Please return only the lines from the one holding "Sn-on-Al antisite, 42-atom" through the one holding "of mixing from", exactly as they appear in the records below, both ends included.

***** RECORDS FOR THE TASK *****

{"compound": "(110) B3W4 surface", "space_group": "C2/m", "system": "thickness t = 11.8 Å", "method": "MS0", "remark": "doubtful: it includes the strain energy of another functional's geometry", "surface energy [J/m²]": 3.7}
{"compound": "(100) Br5InNa4 surface", "space_group": "I4/m", "system": "thickness t = 14.4 Å", "method": "DFT (PBEsol)", "ionization energy [eV]": 4.1}
{"compound": "Bi2Pd", "space_group": "Pa-3", "system": "neutral Bi vacancy defect (v_Bi), 24-atom host supercell", "method": "DFT (r2SCAN)", "density of states within about 0.4 eV of the Fermi level [states/eV per atom]": 0.493}
{"compound": "SnAl2O4", "space_group": "Ama2", "system": "neutral Sn-on-Al antisite, 42-atom cell", "method": "DD-PBE0", "theoretical widest gap near the Fermi level [eV]": 2.662, "theoretical gap between filled and empty levels [eV]": 2.662, "net spin moment of the cell [μB]": 1, "largest spin moment on one atom [μB]": 0.174}
{"compound": "Bi4Co2Hf3Sc5Zr4", "space_group": "Amm2", "method": "hybrid DFT (HSE06)", "theoretical band gap [eV]": 0.0}
{"compound": "GaInSSe2", "space_group": "R3m", "method": "r²SCAN+rVV10", "electron effective mass [electron masses]": 0.14}
{"compound": "AlNbPd2", "space_group": "P4/mmm", "system": "neutral Nb antisite on the Al site (Nb_Al), pure-element reservoirs, 32-atom supercell", "method": "r²SCAN+SOC", "remark": "doubtful: it includes the strain energy of another functional's geometry", "formation energy [eV]": 2.7}
{"compound": "CaAl2SiO6", "space_group": "Cc", "system": "Zn substituting for Al (4-fold site), 1 in 8", "method": "MACE-MPA-0 (machine-learned potential)", "substitution energy [eV]": 5.5}
{"compound": "Al3As2Ga3P4", "space_group": "P-4m2", "system": "Ga-site Sn (Sn_Ga) (next to 4 As), 1 out of 12", "method": "DFT (PBEsol)", "substitution energy [eV]": 1.4}
{"compound": "AgAuIn2Sn2", "space_group": "P-4m2", "method": "MACE-MPA-0 (machine-learned potential)", "energy of mixing from AgInSn and AuInSn in the F-43m structure [meV/atom]": 1.979}
{"compound": "Cu2STe", "space_group": "P4mm", "system": "atomically thin sheet, 3L", "method": "r²SCAN+D3(BJ)", "cleavage energy [J/m²]": 0.7}
{"compound": "Fe3Ga2", "space_group": "R-3m", "system": "(10-11) surface, 10.1 Å film", "method": "DFT (PBEsol)", "surface energy [J/m²]": 2.0}
{"compound": "NTiZr", "space_group": "Pmmn", "system": "N-site C (C_N), 1 out of 8", "method": "AM05", "remark": "doubtful: it includes the strain energy of another functional's geometry", "substitution energy [eV]": 1.9}
{"compound": "SrNi4P2", "space_group": "P42/mnm", "method": "DFT (PBEsol)", "density of states within about 0.4 eV of the Fermi level [states/eV per atom]": 0.736, "shear modulus (Hill average) [GPa]": 75.46, "Young's modulus (Hill average) [GPa]": 194.9, "elastic constant C11 [GPa]": 220.5, "elastic constant C12 [GPa]": 101.4, "elastic constant C13 [GPa]": 133.0}
{"compound": "InS", "space_group": "Pnnm", "system": "S-site Ge (Ge_S), 1 out of 16", "expt.": "undoped InS (Pnnm): band gap 1.9 eV (single crystal, 300 K, optical measurements)", "method": "DFT (r2SCAN)", "theoretical widest gap near the Fermi level [eV]": 1.468, "theoretical gap between filled and empty levels [eV]": 1.468}
{"compound": "MoPdSe6Zr", "space_group": "Cm", "method": "r²SCAN+rVV10", "density of states within about 0.4 eV of the Fermi level [states/eV per atom]": 0.259}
Simulation summary

[GFN1-xTB (tight binding)] TaW3S4Se4 [P3m1, no. 156], -1% uniaxial strain parallel to [1-100]: density of states within about 0.4 eV of the Fermi level = 0.262 states/eV per atom, energy relative to the unstrained cell = 0.965 meV/atom, uniaxial stress, positive in tension = -1.755 GPa
[LDA] TiMo3Se8 [Imm2]: density of states within about 0.4 eV of the Fermi level = 0.377 states/eV per atom
[rSCAN] ZrSn2PtTe8 [C2/m, no. 12]: density of states within about 0.4 eV of the Fermi level = 0.426 states/eV per atom
[LDA] TaNbMo2C2 [P3m1, no. 156], P3m1 ordering, 20% unlike pairs: density of states within about 0.4 eV of the Fermi level = 0.407 states/eV per atom, energy relative to the P3m1 order with 40% unlike pairs = 19.06 meV/atom
[r²SCAN] HfRu3AlN3 [P-6m2, no. 187], in the unit cell of HfTi3AlN3: density of states within about 0.4 eV of the Fermi level = 0.468 states/eV per atom
[optB88-vdW] SnPbSi4Ge6 [Pm, no. 6]: density of states within about 0.4 eV of the Fermi level = 0.061 states/eV per atom
[LDA] CdFeF4 [P4/mmm, no. 123] (remark: doubtful): density of states within about 0.4 eV of the Fermi level = 0.478 states/eV per atom
[PBEsol] TlTe [I4/mcm] (remark: doubtful): density of states within about 0.4 eV of the Fermi level = 0.266 states/eV per atom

*****

_FINAL ANSWER:_
{"compound": "SnAl2O4", "space_group": "Ama2", "system": "neutral Sn-on-Al antisite, 42-atom cell", "method": "DD-PBE0", "theoretical widest gap near the Fermi level [eV]": 2.662, "theoretical gap between filled and empty levels [eV]": 2.662, "net spin moment of the cell [μB]": 1, "largest spin moment on one atom [μB]": 0.174}
{"compound": "Bi4Co2Hf3Sc5Zr4", "space_group": "Amm2", "method": "hybrid DFT (HSE06)", "theoretical band gap [eV]": 0.0}
{"compound": "GaInSSe2", "space_group": "R3m", "method": "r²SCAN+rVV10", "electron effective mass [electron masses]": 0.14}
{"compound": "AlNbPd2", "space_group": "P4/mmm", "system": "neutral Nb antisite on the Al site (Nb_Al), pure-element reservoirs, 32-atom supercell", "method": "r²SCAN+SOC", "remark": "doubtful: it includes the strain energy of another functional's geometry", "formation energy [eV]": 2.7}
{"compound": "CaAl2SiO6", "space_group": "Cc", "system": "Zn substituting for Al (4-fold site), 1 in 8", "method": "MACE-MPA-0 (machine-learned potential)", "substitution energy [eV]": 5.5}
{"compound": "Al3As2Ga3P4", "space_group": "P-4m2", "system": "Ga-site Sn (Sn_Ga) (next to 4 As), 1 out of 12", "method": "DFT (PBEsol)", "substitution energy [eV]": 1.4}
{"compound": "AgAuIn2Sn2", "space_group": "P-4m2", "method": "MACE-MPA-0 (machine-learned potential)", "energy of mixing from AgInSn and AuInSn in the F-43m structure [meV/atom]": 1.979}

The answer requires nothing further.